05/07/2019

“Bad leaver” provisions triggered by resignation held not to be unconscionable or a penalty

Employee shareholders may feel disgruntled when faced with the effects of a “bad leaver” provision contained in their contract, as it means they will receive less money for their shares than would otherwise be the case. But, a recent ruling from the Employment Appeal Tribunal (EAT) has reiterated that bad leaver provisions which came into effect on an employee’s resignation are, in principle enforceable, being neither unconscionable nor a penalty clause.

What happened?

Ms Nosworthy (an employee shareholder) entered into a share sale agreement with her employer, which provided that, should she voluntarily resign, she’d be required to forfeit her shares and loan notes. She also entered into a Deed of Adherence, in which she agreed not to become a bad leaver –and that if she did, the employer would acquire her shares at the lower of acquisition cost and fair value.

Following her resignation, the employee was treated as a bad leaver, and she subsequently issued a claim for breach of contract and for unauthorised deductions from wages, challenging the legality of the bad leaver provision.


What was decided?

The EAT ruled that the bad leaver provisions neither amounted to an unconscionable bargain, nor were they void as penalty clauses.

For a bargain to be “unconscionable”:

  1. the claimant must have been at a serious disadvantage (e.g. through poverty, ignorance, or lack of advice)
  2. the defendant must have exploited that disadvantage in some morally culpable matter, and
  3. the resulting transaction must be overreaching and oppressive.

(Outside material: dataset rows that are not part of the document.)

With HSE06 hybrid DFT, we obtain for ferroelectric LiTaO₃ (ε_[11̄00] = -1%, uniaxial) a cell volume per atom of 10.4 Å^3/atom. As measured, unstrained LiTaO3 (R3c) has a volume of 10.57 Å³/atom (293 K, diffraction).
Calculations on orthorhombic FePdPtAu₅ (Pmm2) with HSE06 hybrid DFT (remark: not the ground state) yield a cell volume per atom of 16.5 Å^3/atom.
With r2SCAN meta-GGA, we obtain for orthorhombic RuNiCu (Imm2) (ε_[010] = +2.4%, uniaxial) a cell volume per atom of 12.0 Å^3/atom.
With PET-OMat-S+D3(BJ) (machine-learned potential), we obtain for C4H5NO4S (P-1) (+1.5% biaxial strain in the (001) plane) a cell volume per atom of 10.4 Å^3/atom. In experiments on unstrained C4H5NO4S (P-1), the volume is 10.29 Å³/atom (150 K, diffraction).
Calculations on tetragonal CuZrP₂ (P4/nmm) (under an applied pressure of 1.5 GPa) with DFT-LDA yield a cell volume per atom of 14.2 Å^3/atom.
Calculations on B2 TiAu (Pm-3m) (at 2.5 GPa) with MS0 yield a cell volume per atom of 16.8 Å^3/atom. Experiment gives TiAu (Pm-3m) at ambient pressure a volume of 17.23 Å³/atom (diffraction).
With HSE06 hybrid DFT, we obtain for CdV2O4 (Cmcm) (remark: not the ground state; doubtful: it relaxed to a cell whose proportions differ from the given one's by over 8%) a cell volume per atom of 10.6 Å^3/atom. Measurements on CdV2O4 (Fd-3m) find a volume of 11.74 Å³/atom (diffraction).
Calculations on rhombohedral Ag₆SbPS₆ (R3) with PBEsol+D3(BJ) yield a cell volume per atom of 18.8 Å^3/atom.
With r2SCAN meta-GGA, we obtain for orthorhombic TaGeW₂Si₂ (Amm2) (under an applied pressure of 20 GPa) a cell volume per atom of 13.8 Å^3/atom.
With r2SCAN meta-GGA, we obtain for tetragonal Mn₆ZnSnN₂ (P4/mmm) a cell volume per atom of 13.1 Å^3/atom.
With r2SCAN meta-GGA, we obtain for cubic Ti₅Ni₃ (Im3̄m) a cell volume per atom of 14.0 Å^3/atom.
Calculations on trigonal ordered Sr₀.₂₅Ca₀.₇₅Cu (P3m1) (ε_[11̄00] = +2%, uniaxial) with r2SCAN meta-GGA yield a cell volume per atom of 27.8 Å^3/atom.
Calculations on rhombohedral Cs₄AsI (R3̄m) (P2/m-ordered, unlike-pair fraction 50%) with DFT (PBEsol) yield a cell volume per atom of 55.9 Å^3/atom.
Calculations on tetragonal SrPtCuGe₂ (I4̄m2) with MACE-MPA-0 (machine-learned potential) yield a cell volume per atom of 19.7 Å^3/atom.
With r2SCAN meta-GGA, we obtain for La3Pt3InGaSn (Pm) (-3% biaxial strain in the (100) plane) a cell volume per atom of 22.6 Å^3/atom.
With MACE-MPA-0 (machine-learned potential), we obtain for La2NiCuGe2 (P-6m2) (+1% biaxial strain in the (0001) plane) a cell volume per atom of 22.2 Å^3/atom.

Computed values

crystal & symmetry & case & functional & result \\
\hline
tetragonal Pt$_3$V$_2$ & I4/mmm, tetragonal & - & BEEF-vdW & near-Fermi-level density of states (DOS, window half-width ≈ 0.2 eV) 0.751 states/eV per atom \\
CoGe2 & C2/m & +2% biaxial strain in the (001) plane & HISS & near-Fermi-level density of states (DOS, window half-width ≈ 0.2 eV) 0.337 states/eV per atom \\
tetragonal InRh$_2$Pu$_2$ & P4/mbm, tetragonal & uniaxially strained by +2.4% along [100] & HISS & near-Fermi-level density of states (DOS, window half-width ≈ 0.2 eV) 0.415 states/eV per atom; spin polarisation near the Fermi level 18.71 %; largest atomic spin magnetic moment 4.729 Bohr magnetons \\
orthorhombic PdVTa$_4$ & Amm2, orthorhombic & uniaxially strained by +1% along [100] & DFT-PBEsol & near-Fermi-level density of states (DOS, window half-width ≈ 0.2 eV) 0.917 states/eV per atom; energy relative to the unstrained structure 0.715 meV atom⁻¹; tension-positive uniaxial stress 1.477 GPa \\
tetragonal RhV & P4/mmm, tetragonal & at a pressure of 12 GPa & DFT-PBEsol & near-Fermi-level density of states (DOS, window half-width ≈ 0.2 eV) 1.018 states/eV per atom; average band velocity magnitude at E$_F$ 4.683 10⁵ m/s \\
SrAuSn3 & I4mm & - & WC & near-Fermi-level density of states (DOS, window half-width ≈ 0.2 eV) 0.321 states/eV per atom \\
rhombohedral InGeP & R3m, rhombohedral & - & DFT-PBEsol & near-Fermi-level density of states (DOS, window half-width ≈ 0.2 eV) 0.295 states/eV per atom; average band velocity magnitude at E$_F$ 8.800 10⁵ m/s; E − E(P63mc) 13.63 meV atom⁻¹ \\
In5AsSb4 & R-3m & at 6 GPa & vdW-DF2 & near-Fermi-level density of states (DOS, window half-width ≈ 0.2 eV) 0.598 states/eV per atom \\
cubic Nb$_6$GaSn & No. 200 & - & DFT-r2SCAN & near-Fermi-level density of states (DOS, window half-width ≈ 0.2 eV) 1.457 states/eV per atom \\
1T-palladium ditelluride & - & -3% equibiaxial strain in (10-10) & r2SCAN+SOC & near-Fermi-level density of states (DOS, window half-width ≈ 0.2 eV) 0.468 states/eV per atom; average band velocity magnitude at E$_F$ 6.383 10⁵ m/s; mean in-plane stress (negative in compression) -2.629 GPa \\
Rh2Ag & P-3m1 & on the lattice of Rh2Pd & DFT-PBEsol & near-Fermi-level density of states (DOS, window half-width ≈ 0.2 eV) 1.112 states/eV per atom; average band velocity magnitude at E$_F$ 3.880 10⁵ m/s \\
Ni3Pd3Ga2 & Pmmm & - & DFT (LDA) & near-Fermi-level density of states (DOS, window half-width ≈ 0.2 eV) 1.075 states/eV per atom; spin polarisation near the Fermi level -19.11 %; largest atomic spin magnetic moment 0.238 Bohr magnetons \\
tetragonal Cd$_2$Zn$_4$NiTi & P4/mmm, tetragonal & - & DFT (LDA) & near-Fermi-level density of states (DOS, window half-width ≈ 0.2 eV) 0.408 states/eV per atom \\
monoclinic TaMgO$_2$ & C2/m, monoclinic & - & vdW-DF-C09 & near-Fermi-level density of states (DOS, window half-width ≈ 0.2 eV) 0.211 states/eV per atom; average band velocity magnitude at E$_F$ 6.824 10⁵ m/s \\
hexagonal Ni$_7$Pt & P-6m2, hexagonal & +2.4% equibiaxial strain in (0001) & MS-B86bl & near-Fermi-level density of states (DOS, window half-width ≈ 0.2 eV) 0.928 states/eV per atom; spin polarisation near the Fermi level -64.28 %; largest atomic spin magnetic moment 0.814 Bohr magnetons \\
orthorhombic GeSiC$_3$ & Imm2, orthorhombic & at a pressure of 5 GPa & DFT-PBEsol & near-Fermi-level density of states (DOS, window half-width ≈ 0.2 eV) 0.078 states/eV per atom \\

Q: What does DFT (r2SCAN) give for Mn_V in alpha-O5V2 (25% Mn) (remark: doubtful)?
A: The maximum local spin moment is 1.651 Bohr magnetons.

Q: What does rVV10 give for a two-dimensional structure of MoSe4Sn in Cm (1 layer)?
A: The average DOS within approximately ±0.2 eV of the Fermi level is 0.411 states/eV per atom.

Task: estimate the DFT (r2SCAN) result for the (100) surface of ZrMnGe in I4/mmm (11.3 Å film).
Answer: average distance from each atom to its closest neighbor 2.685 angstrom, film thickness measured between the outermost atomic centers 9.943 angstrom and min. internuclear distance 2.607 angstrom

Task: estimate the DFT (PBEsol) result for the (001) surface plane of HfN4Ti4 in I4/m (6.3 Å film).
Answer: surface energy per unit area 1.65 J m-2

1. Hf2TiN (R-3m): r2SCAN meta-GGA density ρ 10.66 g/cm³, energy relative to competing phases 152 meV per atom, energy of cohesion 6.48 eV/atom, density of states at the Fermi level 0.61 per eV per atom
2. NiAs-type CuSn: r2SCAN meta-GGA K0 90 GPa
3. orthorhombic CsCuHfSe3 (Cmcm): r2SCAN+rVV10 density ρ 6.50 g/cm³, energy relative to competing phases -27 meV per atom, energy of cohesion 4.60 eV/atom
4. Zr3RuO (Cmcm): r2SCAN meta-GGA Wulff shape elongation 1.02, flatness of the minimum-surface-energy crystal shape 1.2, largest {hkl} Wulff area fraction 24 %, average surface energy γ_avg of the Wulff particle 1.75 J m-2, E_f of a 5 nm nanoparticle -1.195 eV/atom, sphericity of the equilibrium crystal shape 0.94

{"compound": "double perovskite calcium magnesium tungstate", "method": "MACE-MPA-0 (machine-learned potential)", "Ca₃WO₆–Mg₃WO₆ mixing energy (P21/c endmembers as reference) [meV/atom]": -48.82}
Co2ZrSi2 in I4/mmm, at 15 GPa by DFT (LDA) → density of states within about 0.2 eV of the Fermi energy 0.442 states/eV per atom
SiC in Cmmm, applied [010]–[100] shear of +4.5% by PBE+D3(BJ) → Hill shear modulus 56.53 GPa, aggregate Young's modulus Y (VRH) 145.9 GPa, energy difference ΔE with respect to the unstrained lattice 1.174 meV atom⁻¹, shear stress component 0.619 GPa, Voigt-Reuss-Hill Poisson ratio ν_VRH 0.291; vs experiment: unstrained SiC (4H, P63mc): Poisson's ratio 0.14; unstrained SiC (α, P63mc): shear modulus 191 GPa (polycrystal, dynamic resonance), Young's modulus 410 GPa (ceramic, sintered)
AlB2-type NbB2 in P6/mmm, at 4 GPa by DFT-PBEsol → cell length a 3.084 Å, c 3.271 Å, crystallographic density Dx 7.058 g/cc, average nearest-neighbour interatomic distance 1.993 Å, shortest B nearest-neighbour distance 1.781 Å, longest B–neighbour distance in the first coordination sphere 1.781 Å; vs experiment: NbB2 (C32, P6/mmm) at ambient pressure: a = 3.1, c = 3.264 Å (Nb-rich); NbB2 (hexagonal, P6/mmm) at ambient pressure: density 6.97 g/cm³
beta-MgPd3 by DFT (LDA) → average volume per atom 14.4 Å³ per atom
beta-PbF2, at 15 GPa by PET-OMAD-S (machine-learned potential) → longitudinal acoustic velocity (polycrystalline average) 4.249 km/s, polycrystalline shear wave velocity 1.420 km/s, elastic Debye temperature θD 196.0 K; vs experiment: PbF2 (fluorite, Fm-3m) at ambient pressure: longitudinal speed of sound 3.407 km/s (298 K, Hill average of single-crystal elastic constants, resonance), transverse speed of sound 1.72 km/s (polycrystal), Debye temperature 218.8 K (298 K, from elastic constants, from room-temperature elastic constants, Hill average, resonance)
B1 MgS by DFT-PBEsol → bulk modulus K 78 GPa; vs experiment: bulk modulus 78.9 GPa (powder, high-pressure equation of state)
rutile GeO2 in P42/mnm, at 3 GPa by r²SCAN+D3(BJ) → average volume per atom 9.2 Å³ per atom; vs experiment: GeO2 (P42/mnm) at ambient pressure: volume 9.23 Å³/atom (diffraction)
alpha-Zr, at 3 GPa by EAM (force field) → lowest zone-centre optic mode frequency (negative when imaginary) 80.80 cm-1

The employee had taken legal advice before entering into the share agreement – as such, she failed to satisfy the first requirement of suffering a disadvantage. The employer was therefore entitled to rely on the bad leaver provisions following her resignation.

For a penalty clause to be found, it must take effect following a breach of contract. Here, the employee didn’t breach her contract – she merely satisfied the criteria of being a bad leaver.

Equally, the remuneration committee (who were responsible for the bad leaver determination) was found not to have acted unfairly or in bad faith in making its decision – the bad leaver provisions and the committee’s surrounding discretion were clear enough.

Finally, the provisions didn’t amount to an unlawful deduction of wages given that, although connected to her employment, the shares were given to the employee in her capacity as a shareholder, and not as a worker.


What’s the impact?

The case doesn’t change the law, it simply reinforces the fact that bad leaver provisions still can and will be upheld by the tribunals, so it’s good news for investors and companies looking to protect their businesses.
Prospective employee shareholders should, therefore, seek legal advice in negotiating leaver provisions, ensuring that any bad leaver provision is limited as far as is reasonably possible.